Most of us feel identified with the mind, but we are not the mind.
The mind can be a very useful tool. However, enlightenment isn't
about escaping from the mind, as many people believe, but simply
'de-clutching' from it. After enlightenment, you find that you are
no longer controlled by the mind, and can de-clutch from it when
it is not needed. When the mind is needed, however, consciousness
comes through and uses the mind with a sharpness, clarity, and versatility
not possible before.
To be de-clutched from the mind is to lose the sense of 'self'
as a fixed, separate, continuous entity which we refer to as 'I'.
Enlightenment is the realization that there is no self to get enlightened.
We cannot change the nature of the mind. The mind is simply the
mind, but after enlightenment, our relationship with the mind changes.
We no longer become enslaved by the content and conditioning of
the mind. Thoughts may still come and go, emotions may still come
and go, but we recognize that they are not 'our' thoughts or emotions
any more. In this recognition we experience freedom.
Bhagavan teaches that there is no such thing as a personal mind.
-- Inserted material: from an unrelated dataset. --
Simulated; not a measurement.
{"formula": "Ba5SnCl5", "space_group": "C2/m", "property": "optical response and colour of a metal", "method": {"name": "r²SCAN+rVV10", "program": "dft", "known_error": "In our tests on 21 metals, its reflectance near 633 nm missed the measured one by 4 percentage points in the median, but by 19 to 28 in copper, TiN and AuAl₂, and in an earlier test by 38 in VN."}, "notes": ["The spectrum is that of independent particles, without local fields or spin–orbit coupling. The free electrons' damping isn't calculated, but taken as 0.1 eV. The transitions between bands are smeared by 0.1 eV, and their lifetimes, which would smooth peaks and dips, are left out.", "A reflectance is a flat surface's at normal incidence, and the colour is that of its mirror reflection in daylight. They and ε are means over polarisations. The film is free-standing and has that mean ε, and the sunlight is AM1.5G. The sphere is far smaller than the wavelength, and a value for a range is a mean over photon energy.", "The lowest plasmon is taken as the first energy at which ε₁ rises through zero with an ε₂ under 2, or under 5 if that zero is sharp."], "structure": {"cell": {"a": 14.408, "b": 6.519, "c": 9.273, "beta": 108.41}, "sites": [["Ba", "2a", 0, 0, 0], ["Ba", "4i", 0.3318, 0, 0.1706], ["Ba", "4i", 0.3359, 0, 0.6621], ["Sn", "2b", 0, 0.5, 0], ["Cl", "2d", 0, 0.5, 0.5], ["Cl", "4i", 0.1729, 0, 0.8343], ["Cl", "4i", 0.1672, 0, 0.3395]], "relaxed_in": "r²SCAN+rVV10", "starting_structure": "a guess, made by putting other elements into a known structure and scaling its cell"}, "values": {"unscreened_plasma_energy_of_free_electrons_eV": 2.03, "least_unscreened_plasma_energy_over_polarisations_eV": 1.73, "polarisation_of_plasmon_and_onset": "in the direction in which the crystal conducts best", "lowest_plasmon_eV": null, "interband_onset_eV": null, "reflectance_percent": {"450 nm": 14, "550 nm": 17, "633 nm": 19, "650 nm": 19}, "permittivity_at_633_nm": {"ε1": 2.5, "ε2": 3.8}, "interband_ε2": {"0.5 eV": 6.7, "0.75 eV": 2.9, "1 eV": 2.3, "1.25 eV": 3.4, "1.5 eV": 4.2, "2 eV": 3.7, "3 eV": 2.5, "5 eV": 1.6}, "colour_CIELAB": {"L*": 49, "a*": 0, "b*": 7, "C*": 7}, "sunlight_absorbed_by_an_opaque_piece_percent": 78, "daylight_through_a_10_nm_film_percent": 70, "width_of_hyperbolic_range_eV": 0.0, "absorption_of_a_small_sphere_in_water_um2_per_um3": {"400 to 700 nm": 18, "700 to 1350 nm": 10}, "mean_interband_ε2_from_800_to_2500_nm": 3.5}, "ground_state": {"method": "r²SCAN+rVV10", "program": "dft", "energy_above_hull_meV_per_atom": 123, "magnetic_order": "none"}, "notes_on_the_results": {"notes": ["The free electrons' plasma energy is 2.03 eV (2.3 along b, 2.0 nearly perpendicular to the ab plane and 1.7 at 8° from a). The plasmon is given for light polarised in the direction in which the crystal conducts best. That polarisation's ε₁ first rises through zero at 0.84 eV, but with an ε₂ of 2.4 that is too damped to count as a plasmon. With such a loss a zero counts only if its width is under a fifth of its energy, and this one's width is 0.26 eV, which depends on the assumed damping. That polarisation has no plasmon up to 17 eV.", "Up to 8 eV, the mean ε₂ of the transitions between bands has a local peak of 4.2 at 1.5 eV. For light polarised in the direction in which the crystal conducts best, the ε₂ of the transitions between bands is already over 1 at 0.3 eV, the lowest energy that is looked at, so no onset is given. But it falls under 1 higher up. Counting only energies below 5 eV, it stays there longest from 0.39 eV, and that stretch ends at 0.73 eV.", "Between 0.5 and 5 eV, a small sphere of it in water absorbs with its most prominent peak at 0.72 eV, where its cross-section for each volume is 20 μm² per μm³ and ε is −2.8 + 2.3i for the polarisation that absorbs most. The sphere's plasmon needs ε₁ near −3.5 and a small ε₂.", "From 0.84 eV to 0.96 eV, ε₁ is negative for one polarisation and positive for another. But to count as hyperbolic it has to be larger in size than ε₂ in both, and no such range is 0.05 eV wide. Within that stretch it comes nearest at 0.89 eV, where ε is −0.96 + 3.2i at 32° from c and 0.86 + 2.6i along b."]}, "run_times": {"this_property": ["r²SCAN+rVV10 single point with independent-particle optics (11 atoms, 180 k-points, 90-point k-mesh for the optics, 185 bands, k·p interpolation between the k-points): 58 s on 16 vCPUs (Intel Xeon)."]}}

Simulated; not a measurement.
{"formula": "BaMgPdGa", "space_group": "R3m", "property": "relaxed structure and formation energy", "method": {"name": "r²SCAN", "program": "dft", "known_error": "On alloys and other crystals with few anions or none in our tests, it missed measured formation enthalpies by 0.05 eV per atom and volumes by 1.5% on average. Its competing phases and elements may have used any of our builds. Put on one zero, their energies agreed within 0.13 meV per atom in nine of ten, but about one magnetic run in fifty ended in another state."}, "notes": ["A learned potential took the relaxation's first steps, and DFT finished it. No distortion of lower symmetry was looked for, except any that an order of spins or orbitals brings, so the crystal may be unstable against one.", "The hull is built from a list of measured and predicted phases of these elements, in the same method. Most of those were relaxed by a learned potential and then loosely by DFT, which in a few left the potential's cell as it was.", "In our tests the cohesive energies of 22 transition metals missed by 0.4 eV per atom on average, and a compound carries its elements' errors in proportion.", "The states at the Fermi level are averaged over about 0.1 eV.", "Our list of phases has no other structure of this formula, so none was compared."], "structure": {"cell": {"a": 4.5, "c": 18.281}, "sites": [["Ba", "3a", 0, 0, 0], ["Mg", "3a", 0, 0, 0.1855], ["Pd", "3a", 0, 0, 0.4792], ["Ga", "3a", 0, 0, 0.7979]], "relaxed_in": "r²SCAN", "before_relaxation": {"source": "a calculated one from the Alexandria database", "space_group": "R3m", "cell": {"a": 4.516, "c": 18.399}, "sites": [["Ba", "3a", 0, 0, 0], ["Mg", "3a", 0, 0, 0.1889], ["Pd", "3a", 0, 0, 0.4807], ["Ga", "3a", 0, 0, 0.7961]]}}, "values": {"formation_energy_eV_per_atom": -0.493, "energy_above_hull_meV_per_atom": 109, "cohesive_energy_eV_per_atom": 3.17, "band_gap_eV": 0.0, "states_at_fermi_level_per_eV_per_atom": 0.71, "unenhanced_sommerfeld_coefficient_mJ_per_K2_per_mol_of_atoms": 1.67, "density_g_per_cm3": 5.25, "volume_Å3_per_atom": 26.72, "magnetic_order": "none", "dimensions_of_bonding": 3, "is_polar": true, "nearest_neighbours_Å": {"Pd–Ga": 2.61, "Mg–Pd": 2.7, "Ba–Mg": 3.39}, "neighbours": {"Ba": "4 Mg (1 at 3.39 and 3 at 3.75 Å), 4 Ga (3 at 3.54 and 1 at 3.70 Å) and 3 Pd at 3.72 Å", "Mg": "3 Pd at 2.70 Å, 3 Ga at 2.78 Å and 4 Ba (1 at 3.39 and 3 at 3.75 Å)", "Pd": "3 Ga at 2.61 Å, 3 Mg at 2.70 Å and 3 Ba at 3.72 Å", "Ga": "3 Pd at 2.61 Å, 3 Mg at 2.78 Å and 4 Ba (3 at 3.54 and 1 at 3.70 Å)"}, "lowest_mixture_of_other_formulas": [{"formula": "MgPd", "space_group": "Pm-3m", "share_of_atoms": 0.5, "formation_energy_eV_per_atom": -0.717, "structure_is_from": "the Materials Project"}, {"formula": "Ba8Ga7", "space_group": "P2_13", "share_of_atoms": 0.288, "formation_energy_eV_per_atom": -0.468, "structure_is_from": "the Materials Project"}, {"formula": "Ba5Ga6", "space_group": "P6_3/mcm", "share_of_atoms": 0.211, "formation_energy_eV_per_atom": -0.515, "structure_is_from": "the Materials Project"}], "energy_above_that_mixture_meV_per_atom": 109}, "notes_on_the_results": {"notes": ["The formation energy is relative to bcc Ba, hcp Mg, fcc Pd (ferromagnetic in r²SCAN, unlike the real metal; the moments lower that metal by about 10 meV per Pd atom) and α-Ga.", "No moments survive from a start with parallel spins."]}, "run_times": {"relaxation_and_ground_state": ["The learned potential PET-MAD, first guess at the structure, which DFT may not use (4 atoms): 9 s on 4 vCPUs (AMD EPYC).", "r²SCAN single point, 3 runs (4 atoms): from 8 s (320 k-points, light settings) to 15 s (108 k-points, spin-polarised) on 4 vCPUs (AMD EPYC), summing to 37 s.", "r²SCAN relaxation (4 atoms, 392 k-points, 6 steps): 22 s on 4 vCPUs (AMD EPYC).", "r²SCAN relaxation (4 atoms, 2,646 k-points, 3 steps): 12 s on 16 vCPUs (AMD EPYC).", "r²SCAN single point with band energies (4 atoms, 500 k-points, bands at 213 k-points): 15 s on 4 vCPUs (Intel Xeon).", "Together these used 8.7 vCPU-minutes."]}}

Yes, we have individual thoughts, but they are simply emanations
from what he calls the Ancient Mind, a collective 'thoughtsphere'
of humanity that has existed from the beginnings of our current
civilization, perhaps 11 or 12 thousand years ago. All our fears,
inadequacies, turmoil and pain, all our lusts, addictions, insecurities
and greed, all our hatred, rage, jealousies and judgments, belong
to this thoughtsphere. Additionally, many of our impulses for kindness,
beauty, pleasure, happiness and courage also exist within this thoughtsphere.
Our brain can be visualized as a radio receiving station that picks
up these frequencies at random, depending on our state of mind or
health, physical environment, or various astrological factors. Our
own individual traumas or conditioning from the past also contribute
to the band of frequencies that we select.
However, our thoughts are not our own thoughts. Because our brain
is programmed for separation, we receive these thoughts, feelings,
impressions, and emotions as if they were our own, thereby separating
us even more effectively from the rest of humanity, which we perceive
to be better than, less than, or somehow different from us.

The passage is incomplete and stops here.